Pathway to a decarbonised power system by 2035 set out in new report

A new report published by RenewableUK sets out a series of key measures, including market and regulatory reforms, to ensure that the UK moves toward a decarbonised power system by the middle of the next decade, totally phasing out unabated gas generation, as a key step towards achieving the UK’s net zero emissions target by 2050.

The report, called ‘Roadmap to net zero: a manifesto for a fully decarbonised power system by 2035’, urges the Government to accelerate the pace and scale of decarbonisation dramatically, to reduce the UK’s vulnerability to the surging cost of gas by maximising the benefits of our cheapest sources of renewable power and rapidly developing a new green hydrogen industry.

The wide-ranging recommendations include reforming Contracts for Difference to attract more investment, particularly in supply chains. The report notes that although the CfD mechanism has successfully delivered new renewable capacity, the current market set up may not be enough to deliver the volume of projects needed to fully decarbonise by 2035, as surging global demand for offshore wind is increasing competition for investment and putting pressure on supply chains. These global pressures, combined with maturing technology, means that the trend of ever cheaper prices may be at an end. RenewableUK argues that an ‘evolution’ of the CfD is needed to incentivise long-term capital investment in major projects, build up supply chains and continue to provide consumers with clean energy at low and stable prices.

RenewableUK recommends that the Government should consider innovative new policies to make the UK the more attractive for investment in supply chains by, for example, creating new offshore wind enterprise zones where businesses can qualify for tax reliefs or tax credits, as happens in the USA.

Another key measure is that Government and industry should work together to streamline the process for developing new offshore wind sites, bringing together the skills, experience and capacity which is currently spread across a whole range of disparate bodies into a centralised regulatory authority for consenting and licensing.

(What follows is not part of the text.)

PBEsol gives trigonal Li₂TiF₆ (space group P3̄1m) (applied [0001]–[11̄00] shear of +1.12%) an energy relative to the unstrained structure of 0.170 meV/atom and a shear stress σ_s of 0.479 GPa. SevenNet-l3i5 (machine-learned potential) gives L12 CrNi3 (space group Pm-3m) (+2% uniaxial strain along [001], other dimensions held) an energy relative to the unstrained structure of 3.658 meV/atom and a stress along the uniaxial loading direction (positive for tension) of 5.202 GPa. PET-MAD-S 1.6+D3(BJ) (machine-learned potential) gives trigonal Ca₃Cd₂Cu₂As₄ (space group P3̄m1) (under biaxial strain of -1.5% in the (112̄0) plane) an energy relative to the unstrained structure of 3.685 meV/atom and an average of the two in-plane principal stresses (tension taken as positive) of -1.909 GPa. PBEsol gives rhombohedral Pb₄CdSTe₄ (space group R3̄m) (under biaxial strain of +0.8% in the (0001) plane) an energy relative to the unstrained structure of 0.785 meV/atom and an average of the two in-plane principal stresses (tension taken as positive) of 0.514 GPa. LDA predicts that 2H-WS2 (space group P63/mmc) (-1.5% uniaxial strain along [1-100]) has an energy relative to the unstrained structure of 3.198 meV/atom and a stress along the uniaxial loading direction (positive for tension) of -3.919 GPa. PET-OMat-S (machine-learned potential) predicts that Zn3WN4 (space group I-42m) (-1% biaxial strain in the (100) plane) has an energy relative to the unstrained structure of 1.457 meV/atom and an average of the two in-plane principal stresses (tension taken as positive) of -1.850 GPa. Stillinger-Weber (force field) predicts that wurtzite CdSe (space group P6₃mc) (under biaxial strain of +1% in the (101̄0) plane) has an energy relative to the unstrained structure of 1.842 meV/atom and an average of the two in-plane principal stresses (tension taken as positive) of 1.047 GPa. r2SCAN+rVV10+SOC gives tetragonal CdHg₂ZnTe₄ (space group P4̄m2) (under biaxial strain of -1% in the (110) plane) an energy relative to the unstrained structure of 0.934 meV/atom and an average of the two in-plane principal stresses (tension taken as positive) of -0.461 GPa. LDA gives Sc2YAl2N5 (space group R3m) (-1.5% biaxial strain in the (0001) plane) an energy relative to the unstrained structure of 8.149 meV/atom and an average of the two in-plane principal stresses (tension taken as positive) of -8.143 GPa. PBEsol predicts that hexagonal AgAlO₂ (space group P6₃/mmc) (biaxially strained by +1.5% in the (112̄0) plane, cell otherwise fixed) has an energy relative to the unstrained structure of 6.916 meV/atom and an average of the two in-plane principal stresses (tension taken as positive) of 6.478 GPa. SevenNet-0+D3(BJ) (machine-learned potential) gives rhombohedral InAl₆N₇ (space group R3m) (uniaxial strain ε = +0.5% along [0001]) an energy relative to the unstrained structure of 0.312 meV/atom and a stress along the uniaxial loading direction (positive for tension) of 1.791 GPa. SevenNet-0 (machine-learned potential) gives In3Al2AsSb4 (space group R3m) (+2% biaxial strain in the (10-10) plane, other dimensions held) an energy relative to the unstrained structure of 7.469 meV/atom and an average of the two in-plane principal stresses (tension taken as positive) of 1.752 GPa. PBEsol predicts that monoclinic CsRb₂NbSe₃Te (space group Cm) (uniaxial strain ε = +1% along [010]) has an energy relative to the unstrained structure of 0.162 meV/atom and a stress along the uniaxial loading direction (positive for tension) of 0.134 GPa. r²SCAN predicts that monoclinic InAl₂GaAs₂Sb₂ (space group Pm) (under biaxial strain of -0.75% in the (010) plane) has an energy relative to the unstrained structure of 1.210 meV/atom and an average of the two in-plane principal stresses (tension taken as positive) of -0.949 GPa. PBEsol predicts that tetragonal YInGa₂N₄ (space group I4̄) (under biaxial strain of -2.4% in the (001) plane) has an energy relative to the unstrained structure of 6.518 meV/atom and an average of the two in-plane principal stresses (tension taken as positive) of -3.295 GPa. rVV10 predicts that monoclinic LuBrI₂ (space group P2₁/m) (biaxially strained by +1.5% in the (010) plane, cell otherwise fixed) has an energy relative to the unstrained structure of 1.310 meV/atom and an average of the two in-plane principal stresses (tension taken as positive) of 0.386 GPa. PBEsol gives BaSrO4 (space group Cmmm) (+1% biaxial strain in the (100) plane) an energy relative to the unstrained structure of 1.210 meV/atom and an average of the two in-plane principal stresses (tension taken as positive) of 1.573 GPa. r²SCAN gives tetragonal AgCuCdSiTe₄ (space group I4̄) (under biaxial strain of -1% in the (110) plane) an energy relative to the unstrained structure of 1.524 meV/atom and an average of the two in-plane principal stresses (tension taken as positive) of -0.827 GPa. LDA gives rhombohedral Sr₂TeBr₂ (space group R3̄m) (uniaxial strain ε = +1.5% along [0001]) an energy relative to the unstrained structure of 0.323 meV/atom and a stress along the uniaxial loading direction (positive for tension) of 0.240 GPa. PET-OMat-S (machine-learned potential) predicts that trigonal B₃P₂Sb (space group P3m1) (under biaxial strain of +1.5% in the (0001) plane) has an energy relative to the unstrained structure of 6.081 meV/atom and an average of the two in-plane principal stresses (tension taken as positive) of 4.566 GPa. PET-MAD-S 1.6+D3(BJ) (machine-learned potential) gives rhombohedral Mg₂Cd₃S₃Se₂ (space group R3m) (under biaxial strain of -3% in the (0001) plane) an energy relative to the unstrained structure of 13.42 meV/atom and an average of the two in-plane principal stresses (tension taken as positive) of -2.912 GPa. PBEsol gives tetragonal Sn₂GeSi₅ (space group P4̄2m) (under uniaxial strain of +4.5% in the [110] direction, other dimensions fixed) an energy relative to the unstrained structure of 18.21 meV/atom and a stress along the uniaxial loading direction (positive for tension) of 5.306 GPa. LDA predicts that SiSn (space group P63mc) (-2% biaxial strain in the (0001) plane) has an energy relative to the unstrained structure of 10.30 meV/atom and an average of the two in-plane principal stresses (tension taken as positive) of -3.169 GPa. r²SCAN gives rhombohedral SnSi₇ (space group R3) (under biaxial strain of +1.5% in the (0001) plane) an energy relative to the unstrained structure of 4.471 meV/atom and an average of the two in-plane principal stresses (tension taken as positive) of 2.281 GPa. PET-OMAD-S (machine-learned potential) gives Mg5S2Te3 (space group I-4m2) (+5.4% shear strain between [110] and [001]) an energy relative to the unstrained structure of 4.521 meV/atom and a shear stress σ_s of 0.959 GPa. PBEsol gives rhombohedral In₃Ga₂AsSb₄ (space group R3m) (uniaxial strain ε = -0.75% along [0001]) an energy relative to the unstrained structure of 0.435 meV/atom and a stress along the uniaxial loading direction (positive for tension) of -0.598 GPa. r2SCAN+SOC predicts that sanmartinite (ZnWO₄) (uniaxial strain ε = -2% along [010]) has an energy relative to the unstrained structure of 2.138 meV/atom and a stress along the uniaxial loading direction (positive for tension) of -3.186 GPa. PBEsol predicts that cubic Zn₄OTe₃ (space group P4̄3m) (under biaxial strain of -1.5% in the (001) plane) has an energy relative to the unstrained structure of 1.628 meV/atom and an average of the two in-plane principal stresses (tension taken as positive) of -0.888 GPa. PET-OMat-S (machine-learned potential) predicts that GdTeSe2O (space group P4/nmm) (+1.2% shear strain between [100] and [001]) has an energy relative to the unstrained structure of 0.172 meV/atom and a shear stress σ_s of 0.202 GPa. PET-OMat-S (machine-learned potential) predicts that CuAgB2S2Se2 (space group C2) (-0.8% biaxial strain in the (010) plane) has an energy relative to the unstrained structure of 0.752 meV/atom and an average of the two in-plane principal stresses (tension taken as positive) of -0.879 GPa. PBEsol predicts that orthorhombic Sc₂S₂Te (space group Immm) (biaxially strained by +4.5% in the (100) plane, cell otherwise fixed) has an energy relative to the unstrained structure of 35.74 meV/atom and an average of the two in-plane principal stresses (tension taken as positive) of 4.988 GPa. PET-OMat-S (machine-learned potential) predicts that Sc2Co3Ga (space group R-3m) (-1% uniaxial strain along [1-100]) has an energy relative to the unstrained structure of 0.631 meV/atom and a stress along the uniaxial loading direction (positive for tension) of -1.379 GPa.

The manifesto also highlights the need for a fundamental redesign of the way we plan and deliver network infrastructure to connect offshore wind farms to the grid, to minimise the impact on local communities. It recommends using the current Offshore Transmission Network Review to establish a long-term solution for planning grid infrastructure.

To maximise deployment, RenewableUK are calling for the Government to review Research and Development funding levels so that support is similar to that available in other key strategic sectors for the economy such as oil & gas, automotive and aerospace.

RenewableUK’s Chief Executive, Dan McGrail, said: Renewables are playing a more important role in our energy system than ever before. The gas crisis and invasion of Ukraine have pushed up the cost of fossil fuels – and consumer bills – to record highs. We need to decarbonise at pace to build a home-grown clean power sector as the cornerstone of the Government’s Energy Security Strategy.

Meeting the target of decarbonising our power system completely by 2035 is our biggest challenge yet, but the industry stands ready to deliver and the recommendations in our manifesto set out exactly how this can be achieved.

Speed and scale are key: we must revolutionise the rate at which we build new projects onshore and offshore. Working closely with Government and local communities, we need to transform the way we plan and regulate our energy system, to make the UK the best place to invest in by reforming the CfD mechanism. This will help us to develop our supply chains and build up whole new industries in innovative technologies like floating wind technology and green hydrogen, which we can export worldwide. If we get this right, we can attract £200 billion in private investment and deliver over 120,000 jobs in wind energy alone over the course of this decade”.

The report was published on the second day of RenewableUK’s Global Offshore Wind 2022 conference and exhibition in Manchester.